(1 week ago) · Ciprian Rarau · Technology · 11 min read
Cloud Billing Observability: How I Track Every Dollar Across Three Environments
Billing exports to BigQuery, budget alerts with smart deduplication, and Slack notifications - here's the four-step process I use to get full billing visibility across GCP projects and eliminate cost surprises.

The Moment I Realized I Was Flying Blind
I was managing infrastructure across three GCP projects for a startup - production, staging, and development. Every month I’d check the billing console, see a number, and move on. I had rough estimates in my head based on GCP pricing pages and the resources I’d provisioned.
Then one month the bill came in significantly higher than expected. I had no idea which project caused it, which service spiked, or when it started. I spent half a day clicking through the GCP billing console, switching between projects, trying to piece together what happened.
That was the last time billing surprised me. I developed a four-step process that I now apply at every startup I work with:
- Export billing data to BigQuery
- Document what everything actually costs
- Optimize based on real data, not estimates
- Alert automatically when costs cross thresholds
The whole system runs on serverless infrastructure and costs virtually nothing. Here’s how each step works.
Step 1: Export Billing Data to BigQuery
The GCP billing console gives you charts and summaries. That’s useful for a quick glance, but useless for real analysis. You can’t JOIN billing data with anything, you can’t write custom aggregations, and you can’t automate cost reports.
The first thing I do is enable GCP’s billing export to BigQuery. This pushes every line item from the billing account into queryable tables - automatically, daily, across all projects.

Two types of export land in BigQuery:
- Standard export - service-level costs, credits, and usage across all projects
- Resource-level detail - per-resource costs (individual VM instances, Cloud Run services, database instances)

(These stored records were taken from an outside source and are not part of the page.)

rhombohedral Sr2CoReO6 in R-3, #148 by r²SCAN+U => magnitude of CQ(Co) 100 MHz, highest nuclear quadrupole resonance frequency of cobalt 21.5 MHz, EFG tensor eigenvalue Vzz for Re -21.0 ×10²¹ V/m², EFG asymmetry (Re) 0.00, magnitude of CQ(Re) 984 MHz, highest nuclear quadrupole resonance frequency of rhenium 295 MHz
monoclinic BiMnSe2Cl in C2/m, #12 by r²SCAN+rVV10 => magnitude of CQ(Cl) 12.8 MHz, highest nuclear quadrupole resonance frequency of chlorine 6.81 MHz
tetragonal Zr3RuCu2 in P4/mmm, #123 by r2SCAN => magnitude of CQ(Cu) 5.75 MHz, highest nuclear quadrupole resonance frequency of copper 2.88 MHz
orthorhombic Tl2CuGeCl5 in Cmc2_1, #36 by r²SCAN+rVV10 => magnitude of CQ(Ge) 34.4 MHz, highest nuclear quadrupole resonance frequency of germanium 5.72 MHz
orthorhombic CaIrSb in Pnma, #62 by r2SCAN => magnitude of CQ(Sb) 162 MHz, highest nuclear quadrupole resonance frequency of antimony 48.7 MHz
NbGaSb in P4/nmm by r2SCAN => magnitude of CQ(Ga) 30.3 MHz, highest nuclear quadrupole resonance frequency of gallium 15.2 MHz, EFG tensor eigenvalue Vzz for Sb 8.02 ×10²¹ V/m², EFG asymmetry (Sb) 0.00, magnitude of CQ(Sb) 105 MHz, highest nuclear quadrupole resonance frequency of antimony 31.6 MHz
orthorhombic LiZrSbS4 in Imma, #74 by r2SCAN => magnitude of CQ(Zr) 15.4 MHz, highest nuclear quadrupole resonance frequency of zirconium 4.62 MHz, EFG tensor eigenvalue Vzz for Sb 3.33 ×10²¹ V/m², EFG asymmetry (Sb) 0.95, magnitude of CQ(Sb) 43.8 MHz, highest nuclear quadrupole resonance frequency of antimony 11.7 MHz
monoclinic LaGaC in C2/m, #12 by r2SCAN => magnitude of CQ(Ga) 8.99 MHz, highest nuclear quadrupole resonance frequency of gallium 4.50 MHz, EFG tensor eigenvalue Vzz for C -5.69 ×10²¹ V/m², EFG asymmetry (C) 0.08
trigonal CaZn2Sb2 in P-3m1, #164 by r²SCAN+rVV10 => magnitude of CQ(Zn) 2.89 MHz, highest nuclear quadrupole resonance frequency of zinc 0.866 MHz, EFG tensor eigenvalue Vzz for Sb -2.79 ×10²¹ V/m², EFG asymmetry (Sb) 0.00, magnitude of CQ(Sb) 36.6 MHz, highest nuclear quadrupole resonance frequency of antimony 11.0 MHz
tetragonal Pt2ZnAl in P4/mmm, #123 by r2SCAN => magnitude of CQ(Al) 2.90 MHz, highest nuclear quadrupole resonance frequency of aluminum 0.871 MHz
orthorhombic C8H4BrNO3 in Pna2_1, #33 by r²SCAN+rVV10 => magnitude of CQ(Br) 567 MHz, highest nuclear quadrupole resonance frequency of bromine 284 MHz
orthorhombic Cs2ZrBi2 in Ibam, #72 by r²SCAN+rVV10 => magnitude of CQ(Zr) 28.3 MHz, highest nuclear quadrupole resonance frequency of zirconium 8.48 MHz, EFG tensor eigenvalue Vzz for Bi 36.2 ×10²¹ V/m², EFG asymmetry (Bi) 0.22, magnitude of CQ(Bi) 370 MHz, highest nuclear quadrupole resonance frequency of bismuth 61.4 MHz
cubic Lu4Os7Ge6 in Im-3m, #229 by r2SCAN => magnitude of CQ(Ge) 5.93 MHz, highest nuclear quadrupole resonance frequency of germanium 0.989 MHz
orthorhombic CuPdS2 in Pmna, #53 by r2SCAN => magnitude of CQ(S) 7.95 MHz, highest nuclear quadrupole resonance frequency of sulfur 4.02 MHz
CsBiBeTe3 in P21/m by r²SCAN+rVV10 => magnitude of CQ(Bi) 41.0 MHz, highest nuclear quadrupole resonance frequency of bismuth 6.76 MHz, EFG tensor eigenvalue Vzz for Be -0.158 ×10²¹ V/m², EFG asymmetry (Be) 0.45, magnitude of CQ(Be) 0.202 MHz, highest nuclear quadrupole resonance frequency of beryllium 0.104 MHz
tetragonal Ba2CaTe2 in P4/mbm, #127 by r²SCAN+rVV10 => magnitude of CQ(Ca) 2.59 MHz, highest nuclear quadrupole resonance frequency of calcium 0.555 MHz, EFG tensor eigenvalue Vzz for Te 7.78 ×10²¹ V/m², EFG asymmetry (Te) 0.79
orthorhombic BaSrMgP2 in Cmc2_1, #36 by r²SCAN+rVV10 => magnitude of CQ(Sr) 36.9 MHz, highest nuclear quadrupole resonance frequency of strontium 6.15 MHz, EFG tensor eigenvalue Vzz for Mg -0.89 ×10²¹ V/m², EFG asymmetry (Mg) 0.64, magnitude of CQ(Mg) 4.28 MHz, highest nuclear quadrupole resonance frequency of magnesium 1.20 MHz
orthorhombic Ti2NbSi in Cmcm, #63 by r2SCAN => magnitude of CQ(Nb) 52.1 MHz, highest nuclear quadrupole resonance frequency of niobium 8.09 MHz, EFG tensor eigenvalue Vzz for Si -1.09 ×10²¹ V/m², EFG asymmetry (Si) 0.62
orthorhombic CuZnRuO4 in Imma, #74 by r²SCAN+U => magnitude of CQ(Zn) 4.77 MHz, highest nuclear quadrupole resonance frequency of zinc 1.41 MHz, EFG tensor eigenvalue Vzz for Ru 13.2 ×10²¹ V/m², EFG asymmetry (Ru) 0.66, magnitude of CQ(Ru) 146 MHz, highest nuclear quadrupole resonance frequency of ruthenium 40.9 MHz
triclinic C9H16ClNO5 in P-1, #2 by r²SCAN+rVV10 => magnitude of CQ(Cl) 6.51 MHz, highest nuclear quadrupole resonance frequency of chlorine 3.41 MHz
orthorhombic Mg2Ni2In in Immm, #71 by r2SCAN => magnitude of CQ(Ni) 4.71 MHz, highest nuclear quadrupole resonance frequency of nickel 2.40 MHz, EFG tensor eigenvalue Vzz for In 21.6 ×10²¹ V/m², EFG asymmetry (In) 0.67, magnitude of CQ(In) 403 MHz, highest nuclear quadrupole resonance frequency of indium 64.6 MHz
rhombohedral Na2V3Br8 in R-3m, #166 by r²SCAN+U+rVV10 => magnitude of CQ(V) 0.906 MHz, highest nuclear quadrupole resonance frequency of vanadium 0.194 MHz
tetragonal Sr2Rh3CuSb4 in P-4m2, #115 by r2SCAN => magnitude of CQ(Cu) 2.00 MHz, highest nuclear quadrupole resonance frequency of copper 1.00 MHz
BaLaCuO3 in Cmcm by r2SCAN => magnitude of CQ(La) 104 MHz, highest nuclear quadrupole resonance frequency of lanthanum 21.2 MHz, EFG tensor eigenvalue Vzz for Cu -12.6 ×10²¹ V/m², EFG asymmetry (Cu) 0.24, magnitude of CQ(Cu) 67.1 MHz, highest nuclear quadrupole resonance frequency of copper 33.9 MHz
V2RuGe in Ama2 by r2SCAN => magnitude of CQ(Ge) 10.3 MHz, highest nuclear quadrupole resonance frequency of germanium 1.67 MHz
C16H20MnN2O18 in P-1 by r²SCAN+U+rVV10 => magnitude of CQ(Mn) 9.60 MHz, highest nuclear quadrupole resonance frequency of manganese 2.67 MHz
trigonal ZnNbF6 in P312, #149 by r2SCAN => magnitude of CQ(Nb) 94.2 MHz, highest nuclear quadrupole resonance frequency of niobium 15.7 MHz, EFG tensor eigenvalue Vzz for F 8.73 ×10²¹ V/m², EFG asymmetry (F) 0.33
orthorhombic ScRuRhGa in Pmmm, #47 by r2SCAN => magnitude of CQ(Ga) 17.4 MHz, highest nuclear quadrupole resonance frequency of gallium 9.33 MHz
rhombohedral CaMg2Pd4Sn in R-3m, #166 by r2SCAN => magnitude of CQ(Mg) 0.216 MHz, highest nuclear quadrupole resonance frequency of magnesium 0.065 MHz, EFG tensor eigenvalue Vzz for Sn -4.88 ×10²¹ V/m², EFG asymmetry (Sn) 0.00
orthorhombic Rh4GaAs in Pmc2_1, #26 by r2SCAN => magnitude of CQ(As) 44.4 MHz, highest nuclear quadrupole resonance frequency of arsenic 22.6 MHz
hexagonal Sr3SbAs2 in P-62m, #189 by r²SCAN+rVV10 => magnitude of CQ(As) 256 MHz, highest nuclear quadrupole resonance frequency of arsenic 128 MHz
monoclinic Pd8Ga2Sb in C2/m, #12 by r2SCAN => magnitude of CQ(Sb) 134 MHz, highest nuclear quadrupole resonance frequency of antimony 39.4 MHz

The data grows by hundreds of rows daily. After a few weeks, you have enough history to see real trends. After a month, you can compare actual spending patterns against your assumptions.
The Queries That Matter
Once billing data is in BigQuery, cost analysis becomes SQL. Two queries I run constantly:
Cost by service (last 7 days):
SELECT
service.description AS service_name,
ROUND(SUM(cost) + SUM(IFNULL(
(SELECT SUM(c.amount) FROM UNNEST(credits) c), 0
)), 2) AS net_cost
FROM `my-project-prod.gcp_billing_export.gcp_billing_export_v1_XXXXXX_XXXXXX_XXXXXX`
WHERE usage_start_time >= TIMESTAMP_SUB(CURRENT_TIMESTAMP(), INTERVAL 7 DAY)
GROUP BY service.description
HAVING ABS(net_cost) > 0.01
ORDER BY net_cost DESCDaily cost by project:
SELECT
DATE(usage_start_time) AS day,
project.id AS project_id,
ROUND(SUM(cost) + SUM(IFNULL(
(SELECT SUM(c.amount) FROM UNNEST(credits) c), 0
)), 2) AS daily_net_cost
FROM `my-project-prod.gcp_billing_export.gcp_billing_export_v1_XXXXXX_XXXXXX_XXXXXX`
WHERE usage_start_time >= TIMESTAMP_SUB(CURRENT_TIMESTAMP(), INTERVAL 7 DAY)
GROUP BY day, project.id
ORDER BY day DESC, daily_net_cost DESCThe critical detail: both queries use UNNEST(credits) to include sustained-use discounts, committed-use discounts, and promotional credits. Without this, you overstate costs by 10-20%. I’ve seen people make optimization decisions based on gross costs when their net costs were materially lower.
Step 2: Document What Everything Actually Costs
With BigQuery data in hand, I create a comprehensive infrastructure costs document. Not a spreadsheet buried in Google Drive - a living document in the team’s internal docs site, updated every time infrastructure changes.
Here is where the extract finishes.